Abstract

The complete Voronoi map of a binary image with black and white pixels is a matrix of the same size such that each element is the closest black pixel of the corresponding pixel. The complete Voronoi map visualizes the influence region of each black pixel. However, each region may not be connected due to exclave pixels. The connected Voronoi map is a modification of the complete Voronoi map so that all regions are connected. The Euclidean distance map of a binary image is a matrix, in which each element is the distance to the closest black pixel. It has many applications of image processing such as dilation, erosion, blurring effects, skeletonization and matching.

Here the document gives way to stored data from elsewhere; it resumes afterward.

## Pd2PSb2Br in P21
PET-OMat-S (machine-learned potential) results
G_VRH: 24.09 GPa
aggregate Young's modulus Y (VRH): 65.77 GPa
ν (Hill average): 0.365
longitudinal acoustic velocity (polycrystalline average): 3.959 km/s
aggregate shear-wave velocity V_S: 1.824 km/s
elastic-constant Debye temperature T_D: 219.4 K

## wurtzite GaP in P63mc
GFN1-xTB (tight binding) results
bulk modulus B: 69 GPa
measured: GaP (F-43m): bulk modulus = 88 GPa (293 K)

## orthorhombic NbCuCoAg in Pmmm
MACE-MPA-0 (machine-learned potential) results
wavenumber of the lowest-lying optical phonon at the Brillouin zone centre (negative if imaginary): -57.47 cm^-1

## TlAlPAs in Pmn21
DFT-PBEsol results
remark: without LO-TO splitting
highest Γ-point phonon frequency: 408 cm^-1

## monoclinic Sc2YN3 in C2/m
PET-MAD-S 1.6 (machine-learned potential) results
bulk modulus B: 167 GPa

## monoclinic VCrH in Cm, (001)-plane biaxial strain: +4.5%
PW91 results
DOS within ~0.2 eV of E_F: 0.640 states/eV per atom
mean Fermi velocity ⟨v_F⟩: 2.960 10⁵ m/s

## BaSr3Cr4O12 in P1
DFT-r2SCAN results
computed gap between occupied and unoccupied bands at the sampled k-points (may overestimate the band gap, reported as 0 below 0.1 eV): 0.00 eV

## α-HgS, (0001)-plane biaxial strain: -2%
DFT (LDA) results
volume: 21.3 Å3/atom
measured: unstrained HgS (P3221): volume = 23.55 Å³/atom (diffraction)

## monoclinic In2GeSiO7 in Cm, (001)-plane biaxial strain: -3%
MACE-MPA-0 (machine-learned potential) results
volume: 12.6 Å3/atom

## orthorhombic ScPb2NbO6 in Amm2
DFT-PBEsol results
aggregate shear-wave velocity V_S: 2.503 km/s
elastic-constant Debye temperature T_D: 347.9 K

## rhombohedral LuY in R-3m
LDA (VWN) results
remark: doubtful: it includes the strain energy of another functional's geometry
energy difference ΔE with respect to the P-6m2 phase: 12.43 meV atom⁻¹

## cubic SbSe in Fm-3m
LAK results
DOS within ~0.2 eV of E_F: 0.770 states/eV per atom
mean Fermi velocity ⟨v_F⟩: 11.05 10⁵ m/s

## SnSiGe2 in I-42d, -3% biaxial strain in the (001) plane, other dimensions held
HSE06@PBE results
computed E_gap: 0.87 eV

## orthorhombic Ta2CrC3 in Immm
RPBE results
computed E_gap: 0.00 eV

## In3AlGa2N6 in P31m
DFT-PBEsol results
remark: without LO-TO splitting
highest Γ-point phonon frequency: 692 cm^-1

## trigonal ordered Ga0.75Al0.25N in P3m1, under uniaxial strain of -2.25% in the [0001] direction
DFT-PBE results
ΔE vs. the undeformed cell: 6.114 meV atom⁻¹
tension-positive uniaxial stress: -7.411 GPa

## rhombohedral IrNi3Si8 in R-3m, (0001)-plane biaxial strain: +1.2%
GFN1-xTB (tight binding) results
ΔE vs. the undeformed cell: 1.860 meV atom⁻¹
average in-plane normal stress (+ tensile, − compressive): 1.540 GPa

## monoclinic AlIn5P6 in Cm
AM05 results
remark: doubtful: it includes the strain energy of another functional's geometry
formation enthalpy: -0.26 eV per atom

## wurtzite ZnS in P63mc
SCAN results
computed minimum vertical band gap: 2.776 eV
measured: band gap = 3.91 eV (2H, 2 K, gap at Gamma)

## trigonal SiC in P3m1
DFT-HSE06 results
computed E_gap: 2.69 eV
measured: SiC (phase not stated): band gap = 3.25 eV

## 2H-WSe2 in P63/mmc, [1-100], [0001] shear strain component = +3%
DFT (LDA) results
computed minimum vertical band gap: 1.549 eV
measured: unstrained WSe2 (2H, P63/mmc): smallest direct gap = 1.71 eV (77 K, A exciton transition energy, exciton binding not added)

## tetragonal ordered AlAs0.4Sb0.6 in I-4m2, (001)-plane biaxial strain: +1%
SevenNet-l3i5 (machine-learned potential) results
volume: 28.1 Å3/atom

## SnGeSi2O8 in Pmmm, +1.6% uniaxial strain along [010]
DFT-PBEsol results
longest O–X distance (X = first-shell neighbor): 2.224 Å
average Poisson strain: -0.125 %

## Ba2CaOsO6 in Fm-3m, +1% biaxial strain in the (111) plane, other dimensions held
DFT-PBEsol results
remark: not the ground state
net spin moment: 0.18 μ_B/atom

## orthorhombic AlP2N3 in Fmm2
LAK results
DOS within ~0.2 eV of E_F: 0.139 states/eV per atom

## WP in P-6m2
DFT (LDA) results
remark: doubtful: it includes the strain energy of another functional's geometry
formation enthalpy: -0.51 eV per atom

## trigonal BaSr2O3 in P-3m1, under uniaxial strain of -2% in the [0001] direction
DFT-PBEsol results
lattice constant a: 3.728 Å
cell length c: 8.948 Å
crystallographic density D_x: 5.558 g/cm³
average nearest-neighbour interatomic distance: 2.602 Å
shortest center-to-vertex distance in the Ba coordination polyhedron: 2.690 Å
longest Ba–X distance (X = first-shell neighbor): 2.690 Å

## rhombohedral SrSc2NbO6 in R32
MACE-MPA-0 (machine-learned potential) results
formation enthalpy: -3.05 eV per atom

## rutile-type SiO2
revPBE results
remark: doubtful: it includes the strain energy of another functional's geometry
energy difference ΔE with respect to the P3221 phase: 117.3 meV atom⁻¹

## orthorhombic ordered Mg0.5Cd0.5F2 in Cmmm, (010)-plane biaxial strain: +3%
GW (G0W0 from PBE) results
computed E_gap: 7.30 eV

## rhombohedral AgCuCoSn in R3m
DFT-PBEsol results
net spin moment: 0.29 μ_B/atom

## WVN2 in P63/mmc
PET-OMat-S (machine-learned potential) results
volume: 9.4 Å3/atom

The main contribution of this paper is to present simple and fast parallel algorithms for computing the complete/connected Voronoi maps and the Euclidean distance map and implement them in the GPU. Our parallel algorithm first computes the mixed Voronoi map, which is a mixture of the complete and connected Voronoi maps, and then converts it into the complete/connected Voronoi by exposing/hiding all exclave pixels. After that, the complete Voronoi map is converted into the Euclidean distance map by computing the distance to the closest black pixel for every pixel in an obvious way. The experimental results on GeForce GTX~1080 GPU show that the computing time for these conversions is relatively small. The throughput of our GPU implementation for computing the Euclidean distance maps of 2K × 2K binary images is up to 2.08 times larger than the previously published best GPU implementation, and up to 172 times larger than CPU implementation using Intel Core i7-4790.